What else might Apple have in store for the event, which happens June 7 to 11 at San Francisco's Moscone Center? Before last year's WWDC, Wired.com accurately predicted the introduction of new iPhones and MacBooks, as well as the release date of the Snow Leopard operating system.
So with this year's WWDC keynote scheduled for June 7, we thought it'd be fun to step up and place our bets once again.
In addition to the obvious new iPhone, we're predicting something big happening with relation to streaming video.
Also, we dismiss recent rumors about Microsoft making an appearance to announce iPhone OS developer tools, and once again we file the possibility of a Verizon iPhone under "unlikely."
The Next iPhone
Gizmodo and a Vietnamese blog appear to have spilled all the beans about the next-gen iPhone: an aluminum chassis, a thinner case, a front-facing camera, a higher-resolution screen and a camera flash.
It's important to note that Apple legal confirmed in an unsealed affidavit that Gizmodo's prototype represented the fourth-generation iPhone, so there's no longer need to speculate about whether this really is Apple's next smartphone: It is.
However, both Gizmodo and the Vietnamese blog were unable to demonstrate their prototypes actually doing anything, so plenty of questions still remain.
We think the highlight feature of the 4G iPhone will be the front-facing video camera. How will video conferencing with a front-facing camera work in terms of bandwidth? AT&T has acknowledged its 3G network is overloaded by traffic coming from smartphones (especially iPhones), and plenty of people have issues just making phone calls or surfing the web.
Also, think beyond 4G iPhone owners video-conferencing with other 4G iPhone owners. We predict 4G iPhone owners will be able to video chat with iChat users with webcams on their Macs. Corroborating our theory, already there are clues in developer releases of iPhone OS 4.0 that there will beiChat support in the next iPhone.
Meanwhile, it's quite possible that Apple will have something to say about one-way video streaming. Perhaps Apple will finally put to use its massive data center, which could provide the bandwidth required for ubiquitous video feeds of movies, short video clips and more.
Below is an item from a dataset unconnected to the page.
barrier, which may be too easy, the precursor alone still stops up to 650 °C in rev-vdW-DF2. Other residues, or fragments that don't reach bare C, can still shut the face, so that is no sign of stability either. Near or below the simulated amounts of O*, DFT's layers rebuild the face or react, so their saturation is unsure, and a real face may go on reacting.", "rev-vdW-DF2": {"outcomes": {"50 to 100 °C": "no growth of RhAl, with solid Al2O3 favoured", "125 to 525 °C": "self-limited growth, with solid Al2O3 favoured", "550 to 650 °C": "self-limited growth"}, "°C": [100, 150, 200, 250, 300, 350, 400], "Rh in a cycle": [0.057, 0.63, 1.6, 2.2, 3.1, 5.1, 5.6], "Al in a cycle": [0.079, 0.63, 1.6, 2.2, 3.1, 5.1, 5.6], "Rh from the precursor alone, with no sink for its carbon": [0.02, 0, 0, 0, 0, 0, 0], "Rh from the precursor alone, if its residues can form solids, and its carbon graphite, with no barrier": [0.02, 0, 0, 0, 0, 0, 0], "still_changing_in_the_last_cycle": "50 to 100 °C", "C left in broken ligands by its first dose": [5.5, 0.042, 0.085, 0.13, 0.27, 0.77, 3.2], "at_100_°C_where_the_cycles_give_no_growth": {"left_on_each_nm2": {"O*": 9.7, "I*": 5.9, "H*": 0.079}, "most_limiting_step": "H* + O* → OH*, in the dose and purge of H2. Its barrier on the bare face is 1.21 eV. Made ten times faster both ways, it raises the growth a few cycles later from 0.057 to 0.11, the most of 12 tried that pile up no residue. Over the last 20 of 200 more cycles the mean growth is 0.12 with that haste, and 0.057 without."}}, "r²SCAN+rVV10": {"outcomes": {"50 °C": "no growth of RhAl, with solid Al2O3 favoured", "75 °C": "no growth of RhAl, with solid C favoured", "100 to 150 °C": "no growth of RhAl, with solid Al2O3 favoured", "175 to 550 °C": "self-limited growth, with solid Al2O3 favoured", "575 to 650 °C": "self-limited growth"}, "°C": [100, 150, 200, 250, 300, 350, 400], "Rh in a cycle": [0.0061, 0.12, 0.59, 1.4, 2.1, 3.1, 4.9], "Al in a cycle": [0, 0.1, 0.59, 1.4, 2.1, 3.1, 4.9], "Rh from the precursor alone, with no sink for its carbon": [0.0084, 0, 0, 0, 0, 0, 0], "Rh from the precursor alone, if its residues can form solids, and its carbon graphite, with no barrier": [0.0084, 0, 0, 0, 0, 0, 0], "still_changing_in_the_last_cycle": "50 to 75, 150 and 200 °C", "C left in broken ligands by its first dose": [7.5, 1.1, 0.059, 0.11, 0.3, 0.86, 2.2], "at_150_°C_where_the_cycles_give_no_growth": {"left_on_each_nm2": {"O*": 9.8, "I*": 5.9, "H*": 0.4}, "most_limiting_step": "2 OH* → H2O* + O*, in the dose and purge of H2. Its barrier on the bare face is 0.67 eV. Made ten times faster both ways, it raises the growth a few cycles later from 0.12 to 0.26, the most of 15 tried that pile up no residue. Over the last 20 of 200 more cycles the mean growth is 0.26 with that haste, and 0.12 without."}}, "optB88-vdW": {"outcomes": {"50 °C": "no growth of RhAl, with solid C favoured", "75 to 275 °C": "no growth of RhAl, with solid Al2O3 favoured", "300 to 650 °C": "self-limited growth, with solid Al2O3 favoured"}, "°C": [100, 150, 200, 250, 300, 350, 400], "Rh in a cycle": [0, 0.0087, 0.04, 0.077, 0.19, 0.67, 1.6], "Al in a cycle": [0.03, 0.0087, 0.04, 0.077, 0.19, 0.67, 1.6], "Rh from the precursor alone, with no sink for its carbon": [0, 0, 0, 0, 0, 0, 0], "Rh from the precursor alone, if its residues can form solids, and its carbon graphite, with no barrier": [0, 0, 0, 0, 0, 0, 0], "still_changing_in_the_last_cycle": "50, 100 and 150 °C", "C left in broken ligands by its first dose": [7.2, 0.38, 0.36, 0.38, 0.7, 2.0, 5.4], "at_275_°C_where_the_cycles_give_no_growth": {"left_on_each_nm2": {"O*": 9.8, "I*": 4.4, "RhI3*": 0.1}, "most_limiting_step": "OH* + H* → H2O*, in the dose and purge of H2. Its barrier on the bare face is 1.16 eV. Made ten times faster both ways, it raises the growth a few cycles later from 0.11 to 0.45, the most of 18 tried that pile up no residue. Over the last 20 of 200 more cycles the mean growth is 0.45 with that haste, and 0.11 without."}}, "RPBE": {"outcomes": {"50 to 325 °C": "no growth of RhAl, with solid Al2O3 favoured", "350 to 475 °C": "self-limited growth, with solid Al2O3 favoured", "500 to 650 °C": "self-limited growth"}, "°C": [100, 150, 200, 250, 300, 350, 400], "Rh in a cycle": [0.017, 0.008, 0.0094, 0.02, 0.063, 0.21, 0.58], "Al in a cycle": [0.014, 0.008, 0.0094, 0.02, 0.063, 0.21, 0.58], "Rh from the precursor alone, with no sink for its carbon": [0.022, 0.008, 0.0077, 0.008, 0.0085, 0.0094, 0.01], "Rh from the precursor alone, if its residues can form solids, and its carbon graphite, with no barrier": [0.022, 0.008, 0.0077, 0.008, 0.0085, 0.0094, 0.01], "still_changing_in_the_last_cycle": "50 to 175 °C", "C left in broken ligands by its first dose": [2.8, 0, 0, 0, 0, 0, 0], "at_325_°C_where_the_cycles_give_no_growth": {"left_on_each_nm2": {"O*": 3.9, "I*": 3.3, "AlI*": 0.88}, "most_limiting_step": "OH* + H* → H2O*, in the dose and purge of H2. Its barrier on the bare face is 1.00 eV. Made ten times faster both ways, it raises the growth a few cycles later from 0.12 to 0.91, the most of 25 tried that pile up no residue. Over the last 20 of 200 more cycles the mean growth is 0.91 with that haste, and 0.12 without."}}, "rev-vdW-DF2, if every adsorbate crowds every other": {"50 to 175 °C": "no growth of RhAl, with solid Al2O3 favoured", "200 to 275 °C": "self-limited growth, off the film's composition, with solid Al2O3 favoured", "300 to 525 °C": "self-limited growth, with solid Al2O3 favoured", "550 to 650 °C": "self-limited growth"}, "rev-vdW-DF2, if a metal atom can join or leave the film with one halogen, as at a kink": {"50 to 100 °C": "no growth of RhAl, with solid Al2O3 favoured", "125 to 525 °C": "self-limited growth, with solid Al2O3 favoured", "550 to 650 °C": "self-limited growth"}}, "one_simulated_cycle": {"about": "Cycle 8 of rev-vdW-DF2's simulation at 275 °C, on each nm². Only the largest amounts are given.", "doses": [{"dose": "Rh(acac)(CO)2", "gases_given_off_less_taken_up": {"CO(g)": 5.1, "Rh(acac)(CO)2(g)": -2.5, "CH3CCC(CH3)O(g)": 2.5, "H2(g)": 1.3}, "left_after_its_purge": {"O*": 9.9, "I*": 1.8, "RhI3*": 1.4, "Rh*": 0.19}, "change_in_solids": {"Rh(s)": 2.1}}, {"dose": "AlI3", "gases_given_off_less_taken_up": {"I2(g)": 3.7, "AlI3(g)": -2.5}, "left_after_its_purge": {"O*": 9.9, "I*": 2.8, "RhI3*": 1.1}, "change_in_solids": {"RhAl(s)": 2.5, "Rh(s)": -2.1}}, {"dose": "H2", "gases_given_off_less_taken_up": {"H2(g)": -2.6, "H2O(g)": 2.5, "HI(g)": 0.18, "I2(g)": 0.021}, "left_after_its_purge": {"O*": 7.4, "I*": 2.6, "RhI3*": 1.1}, "change_in_solids": {}}]}, "simulated_window_up_to_400_°C": {"rev-vdW-DF2": "none", "r²SCAN+rVV10": "none", "optB88-vdW": "none", "RPBE": "none", "agreement": "No functional has one.", "rev-vdW-DF2, if every adsorbate crowds every other": "none", "rev-vdW-DF2, if the steps whose tops weren't found have no barrier": "none", "rev-vdW-DF2, if a metal atom can join or leave the film with one halogen, as at a kink": "none", "self-limited growth, without the window's other conditions": {"rev-vdW-DF2": "125 to 400 °C", "r²SCAN+rVV10": "175 to 400 °C", "optB88-vdW": "300 to 400 °C", "RPBE": "350 to 400 °C"}}}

We speculated in December that streaming video may eventually play a key role in Apple's future of personal media. After all, Apple's acquisition of Lala suggests the company is interested in turning iTunes into a streaming music service, and adding live video would turn iTunes into a personal media hub.
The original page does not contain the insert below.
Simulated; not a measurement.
{"reaction": "[Cr(OH)(H₂O)₅]²⁺ + H⁺ + e⁻ ⇌ [Cr(H₂O)₆]²⁺", "what": "Reduction of Cr(III) with only water's ligands, at a net charge of +2, to Cr(II), with a proton for each electron", "about": "An equilibrium in water at 25 °C and infinite dilution, of the sort that decides what wet etches, cleans and polishes dissolve and keep in solution. A complex here has one central atom, and is given in its lowest form found, with whatever number of bound waters that has. Ions and ligands are crossed to fill series, so many of these species would really precipitate, polymerise or react further, or form too slowly to be seen, and none of that is considered.", "series": ["Reduction of M(III) with only water's ligands, at a net charge of +2, to M(II), with a proton for each electron", "Reduction of Cr(III) with only water's ligands, at a net charge of q, to Cr(II), with a proton for each electron"], "method": {"solvent": "There are two models of the water, both inside a continuum. The fuller one gives each solute 12 explicit outer waters, beyond any that are bound to its centre. The other has no outer waters. The continuum has no hydrogen bonds, and hydrates small or highly charged ions too weakly, so without outer waters a reaction that neutralises charge is often too favourable by many powers of ten.", "structures": "The learned potential OrbMol-v2, with a cheap continuum and corrections from DFT, searched the number of bound waters, the donors, the protons' places, the shape and the conformation. The lowest forms were then relaxed in B3LYP-D4 by PySCF, in C-PCM water with SMD's radii, with def2-SVP on H to F, def2-TZVP on 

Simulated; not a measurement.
{"series": "The ions of TiF₄₋ₙ(OH)ₙ, in the gas", "what_changes": "the number of F ligands that OH replaces, n", "about": "These values are gathered from the members' own records, and the series may have further members that aren't given here. A pair of members is compared in the methods that have both. The methods disagree on it if two put it in opposite orders, each by more than any stated margin, and it's otherwise too close to tell if one is within that margin. Signs are counted likewise. A percentage is null where the mean size is within the margin. Agreement between methods doesn't show that they're right.", "quantities": [{"quantity": "the vertical ionisation energy, in eV", "methods_and_checks": ["Single points in PySCF, in a triple-zeta basis with diffuse functions (quadruple zeta for CCSD(T)), on ωB97X-D3(BJ) structures, with a shared spin–orbit shift and, unless the value is vertical, zero-point energy. A member may never have been made. The check that follows covers only the members that are marked as within it. On 24 measured vertical ionisation energies of transition metals' compounds (d⁰ and d¹⁰ halides and oxides, metallocenes and two carbonyls), ωB97M-V is off by a mean of 0.22 eV (2.3%), which passes the limit of 5% that was set beforehand, as do its trends."], "members": [{"member": "TiF4", "note": "It's within the check.", "ωB97M-V": 15.35, "PBE0-D3(BJ)": 14.92, "r²SCAN-D4": 14.33, "B2GP-PLYP-D3(BJ)": 15.38, "CCSD(T)": 15.54}, {"member": "TiF3(OH)", "ωB97M-V": 13.12, "PBE0-D3(BJ)": 12.95, "r²SCAN-D4": 12.72, "B2GP-PLYP-D3(BJ)": 13.13, "CCSD(T)": 13.19}, {"member": "TiF2(OH)2", "ωB97M-V": 12.52, "PBE0-D3(BJ)": 12.22, "r²SCAN-D4": 11.9, "B2GP-PLYP-D3(BJ)": 12.52, "CCSD(T)": 12.58}, {"member": "TiF(OH)3", "ωB97M-V": 12.08, "PBE0-D3(BJ)": 11.68, "r²SCAN-D4": 11.33, "B2GP-PLYP-D3(BJ)": 12.05, "CCSD(T)": 12.13}, {"member": "Ti(OH)4", "ωB97M-V": 11.43, "PBE0-D3(BJ)": 11.03, "r²SCAN-D4": 10.61, "B2GP-PLYP-D3(BJ)": 11.45, "CCSD(T)": 11.48}], "agreement": {"margin": 0.05, "all methods": {"on_each_member's_sign": {"agree": 5, "disagree": 0}, "on_each_pair's_order": {"agree": 10, "disagree": 0}}, "PBE0-D3(BJ) against ωB97M-V": {"on_each_member's_sign": {"agree": 5, "disagree": 0}, "on_each_pair's_order": {"agree": 10, "disagree": 0}, "mean_difference": -0.34, "mean_absolute_difference_as_percent_of_the_mean_size": 2.6, "mean_absolute_difference_in_changes_between_members_as_percent_of_their_mean_size": 7.0}, "r²SCAN-D4 against ωB97M-V": {"on_each_member's_sign": {"agree": 5, "disagree": 0}, "on_each_pair's_order": {"agree": 10, "disagree": 0}, "mean_difference": -0.722, "mean_absolute_difference_as_percent_of_the_mean_size": 5.6, "mean_absolute_difference_in_changes_between_members_as_percent_of_their_mean_size": 16.2}, "B2GP-PLYP-D3(BJ) against ωB97M-V": {"on_each_member's_sign": {"agree": 5, "disagree": 0}, "on_each_pair's_order": {"agree": 10, "disagree": 0}, "mean_difference": 0.006, "mean_absolute_difference_as_percent_of_the_mean_size": 0.1, "mean_absolute_difference_in_changes_between_members_as_percent_of_their_mean_size": 1.6}, "CCSD(T) against ωB97M-V": {"on_each_member's_sign": {"agree": 5, "disagree": 0}, "on_each_pair's_order": {"agree": 10, "disagree": 0}, "mean_difference": 0.084, "mean_absolute_difference_as_percent_of_the_mean_size": 0.7, "mean_absolute_difference_in_changes_between_members_as_percent_of_their_mean_size": 3.4}}}, {"quantity": "the adiabatic ionisation energy, in eV", "methods_and_checks": ["Single points in PySCF, in a triple-zeta basis with diffuse functions (quadruple zeta for CCSD(T)), on ωB97X-D3(BJ) structures, with a shared spin–orbit shift and, unless the value is vertical, zero-point energy. A member may never have been made. The check that follows covers only the members that are marked as within it. On 23 measured adiabatic ionisation energies of transition metals' compounds (small oxides, carbonyls, Cp compounds and three monofluorides), ωB97M-V is off by a mean of 0.22 eV (2.9%), which passes the limit of 5% that was set beforehand, as do its trends."], "members": [{"member": "TiF4", "ωB97M-V": 14.38, "PBE0-D3(BJ)": 14.31, "r²SCAN-D4": 14.32, "B2GP-PLYP-D3(BJ)": 14.41, "CCSD(T)": 14.47}, {"member": "TiF3(OH)", "ωB97M-V": 12.06, "PBE0-D3(BJ)": 11.98, "r²SCAN-D4": 11.94, "B2GP-PLYP-D3(BJ)": 12.09, "CCSD(T)": 12.16}, {"member": "TiF2(OH)2", "ωB97M-V": 11.42, "PBE0-D3(BJ)": 11.32, "r²SCAN-D4": 11.26, "B2GP-PLYP-D3(BJ)": 11.42, "CCSD(T)": 11.49}, {"member": "TiF(OH)3", "ωB97M-V": 10.85, "PBE0-D3(BJ)": 10.76, "r²SCAN-D4": 10.71, "B2GP-PLYP-D3(BJ)": 10.84, "CCSD(T)": 10.91}, {"member": "Ti(OH)4", "ωB97M-V": 10.37, "PBE0-D3(BJ)": 10.25, "r²SCAN-D4": 10.19, "B2GP-PLYP-D3(BJ)": 10.34, "CCSD(T)": 10.42}], "agreement": {"margin": 0.05, "all methods": {"on_each_member's_sign": {"agree": 5, "disagree": 0}, "on_each_pair's_order": {"agree": 10, "disagree": 0}}, "PBE0-D3(BJ) against ωB97M-V": {"on_each_member's_sign": {"agree": 5, "disagree": 0}, "on_each_pair's_order": {"agree": 10, "disagree": 0}, "mean_difference": -0.092, "mean_absolute_difference_as_percent_of_the_mean_size": 0.8, "mean_absolute_difference_in_changes_between_members_as_percent_of_their_mean_size": 1.3}, "r²SCAN-D4 against ωB97M-V": {"on_each_member's_sign": {"agree": 5, "disagree": 0}, "on_each_pair's_order": {"agree": 10, "disagree": 0}, "mean_difference": -0.132, "mean_absolute_difference_as_percent_of_the_mean_size": 1.1, "mean_absolute_difference_in_changes_between_members_as_percent_of_their_mean_size": 3.0}, "B2GP-PLYP-D3(BJ) against ωB97M-V": {"on_each_member's_sign": {"agree": 5, "disagree": 0}, "on_each_pair's_order": {"agree": 10, "disagree": 0}, "mean_difference": 0.004, "mean_absolute_difference_as_percent_of_the_mean_size": 0.2, "mean_absolute_difference_in_changes_between_members_as_percent_of_their_mean_size": 1.7}, "CCSD(T) against ωB97M-V": {"on_each_member's_sign": {"agree": 5, "disagree": 0}, "on_each_pair's_order": {"agree": 10, "disagree": 0}, "mean_difference": 0.074, "mean_absolute_difference_as_percent_of_the_mean_size": 0.6, "mean_absolute_difference_in_changes_between_members_as_percent_of_their_mean_size": 1.4}}}, {"quantity": "the adiabatic electron affinity, in eV", "methods_and_checks": ["Single points in PySCF, in a triple-zeta basis with diffuse functions (quadruple zeta for CCSD(T)), on ωB97X-D3(BJ) structures, with a shared spin–orbit shift and, unless the value is vertical, zero-point energy. A member may never have been made. On 35 measured adiabatic electron affinities of transition metals' compounds (mostly oxides and carbonyls, with only two halides), ωB97M-V is off by a mean of 0.21 eV (9.9%), which passes the limit of 12% that was set beforehand, as do its trends. That is provisional, since 1 more, among the largest, hadn't ended."], "members": [{"member": "TiF4", "ωB97M-V": 1.76, "PBE0-D3(BJ)": 1.57, "r²SCAN-D4": 1.15, "B2GP-PLYP-D3(BJ)": 1.63, "CCSD(T)": 1.65}, {"member": "TiF3(OH)", "ωB97M-V": 1.37, "PBE0-D3(BJ)": 1.18, "r²SCAN-D4": 0.8, "B2GP-PLYP-D3(BJ)": 1.22, "CCSD(T)": 1.25}, {"member": "TiF2(OH)2", "ωB97M-V": 1.05, "PBE0-D3(BJ)": 0.87, "r²SCAN-D4": 0.54, "B2GP-PLYP-D3(BJ)": 0.89, "CCSD(T)": 0.92}, {"member": "TiF(OH)3", "ωB97M-V": 0.75, "PBE0-D3(BJ)": 0.56, "r²SCAN-D4": 0.24, "B2GP-PLYP-D3(BJ)": 0.58, "CCSD(T)": 0.62}, {"member": "Ti(OH)4", "ωB97M-V": 0.51, "PBE0-D3(BJ)": 0.31, "r²SCAN-D4": 0.03, "B2GP-PLYP-D3(BJ)": 0.32, "CCSD(T)": 0.36}], "agreement": {"margin": 0.05, "all methods": {"on_each_member's_sign": {"agree": 4, "disagree": 0, "too_close_to_tell": 1}, "on_each_pair's_order": {"agree": 10, "disagree": 0}}, "PBE0-D3(BJ) against ωB97M-V": {"on_each_member's_sign": {"agree": 5, "disagree": 0}, "on_each_pair's_order": {"agree": 10, "disagree": 0}, "mean_difference": -0.19, "mean_absolute_difference_as_percent_of_the_mean_size": 17.5, "mean_absolute_difference_in_changes_between_members_as_percent_of_their_mean_size": 1.3}, "r²SCAN-D4 against ωB97M-V": {"on_each_member's_sign": {"agree": 4, "disagree": 0, "too_close_to_tell": 1}, "on_each_pair's_order": {"agree": 10, "disagree": 0}, "mean_difference": -0.536, "mean_absolute_difference_as_percent_of_the_mean_size": 49.3, "mean_absolute_difference_in_changes_between_members_as_percent_of_their_mean_size": 10.3}, "B2GP-PLYP-D3(BJ) against ωB97M-V": {"on_each_member's_sign": {"agree": 5, "disagree": 0}, "on_each_pair's_order": {"agree": 10, "disagree": 0}, "mean_difference": -0.16, "mean_absolute_difference_as_percent_of_the_mean_size": 14.7, "mean_absolute_difference_in_changes_between_members_as_percent_of_their_mean_size": 4.5}, "CCSD(T) against ωB97M-V": {"on_each_member's_sign": {"agree": 5, "disagree": 0}, "on_each_pair's_order": {"agree": 10, "disagree": 0}, "mean_difference": -0.128, "mean_absolute_difference_as_percent_of_the_mean_size": 11.8, "mean_absolute_difference_in_changes_between_members_as_percent_of_their_mean_size": 2.9}}}, {"quantity": "the peak of the total cross section for ionisation by electrons, in Å²", "methods_and_checks": ["The binary-encounter-Bethe (BEB) model, on Hartree–Fock orbitals from PySCF, with core potentials beyond Ne. On 1 measured peak cross section of a transition metal's compound, BEB is off by 0.30 Å² (2.0%), but that is too few to judge."], "members": [{"member": "TiF4", "BEB": 6.53}, {"member": "TiF3(OH)", "BEB": 7.09}, {"member": "TiF2(OH)2", "BEB": 8.18}, {"member": "TiF(OH)3", "BEB": 8.91}, {"member": "Ti(OH)4", "BEB": 10.4}]}, {"quantity": "the mean static electronic polarisability, in Å³", "methods_and_checks": ["ωB97M-V without its VV10 term, in PySCF, with all electrons in x2c-TZVPPall and diffuse functions. The polarisability is the electronic part alone, from the dipole in small static fields. The check that follows covers only the members that are marked as within it. On 16 measured polarisabilities (of hydrides, halides, three metallocenes and OsO4), ωB97M-V is off by a mean of 0.31 Å³ (3.6%), which passes the limit of 6% that was set beforehand, as do its trends."], "members": [{"member": "TiF4", "ωB97M-V": 4.89}, {"member": "TiF3(OH)", "ωB97M-V": 5.64}, {"member": "TiF2(OH)2", "ωB97M-V": 6.41}, {"member": "TiF(OH)3", "ωB97M-V": 7.18}, {"member": "Ti(OH)4", "ωB97M-V": 8.0}]}]}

One big question remaining is the back of the iPhone. Neither Gizmodo nor the Vietnamese blog were able to confirm the exact material, but they described it as a glasslike plastic. Here's the kicker: An analyst said in January that he'd heard Apple's next iPhone would feature a touch-sensitive housing similar to that seen on Apple's multitouch Magic Mouse. We're willing to guess the next iPhone's back will detect multitouch gestures so you can control core features such as the music player while the device is still inside your pocket.
We would expect the next iPhone to ship sometime in June. (Apple announced its iPhone 3GS during WWDC on June 8, 2009 and began shipping it 11 days later.) A likely name? Engadget has heard iPhone HD, and we're into it.
iPhone OS 4
Apple already previewed iPhone OS 4 in March, but only a few key features multitasking, universal e-mail and the ability to create folders, among others were highlighted. Expect the full story at WWDC. The latest beta releases have already revealed clues about unannounced features, such as a new widget interface for the iPhone's music player, tethering for AT&T customers, and file sharing with your PC.
In addition to getting the full details on iPhone OS 4, expect a release date possibly as soon as the day of the keynote. Apple has said iPhone OS 4 is due for release in the summer for iPhones and iPod Touch devices, and in the fall for the iPad.
(Do note if you own an original iPhone or first-generation iPod Touch, you're out of luck: iPhone OS 4 will only be compatible with the second- and third-generation models of each device -- and presumably the next-gen iPhone, too, of course.)
No Steve Ballmer or Silverlight
Developers and analysts are buzzing about a rumor that Microsoft's Steve Ballmer will take the stage at WWDC to announce its own third-party developer tools (possibly Silverlight) for making iPhone and iPad apps. That sentence already sounds ludicrous considering that Jobs, in an open letter explaining why Flash isn't allowed on the iPhone OS, made it crystal clear he didn't want meta platforms participating because they would result in sub-par apps.
Wired.com phoned the analyst who made that prediction, Trip Chowdry, and he told us that he based his prediction on speculation from mobile developers, not hard evidence.
Indeed, Microsoft announced on Twitter that Ballmer was not making an appearance at WWDC, so consider the "rumor" debunked.
No Verizon iPhone
Along with angry AT&T customers, Verizon subscribers aching for an iPhone have been hopeful that Apple will share its next iPhone with Verizon. Don't bet on it happening at WWDC. The most credible rumor report, published by The Wall Street Journal, claims a CDMA iPhone is scheduled for mass production in September.
Expect a Verizon iPhone no sooner than then, though we would lean toward the conservative side in guessing that such a device won't see the light of day until 2011.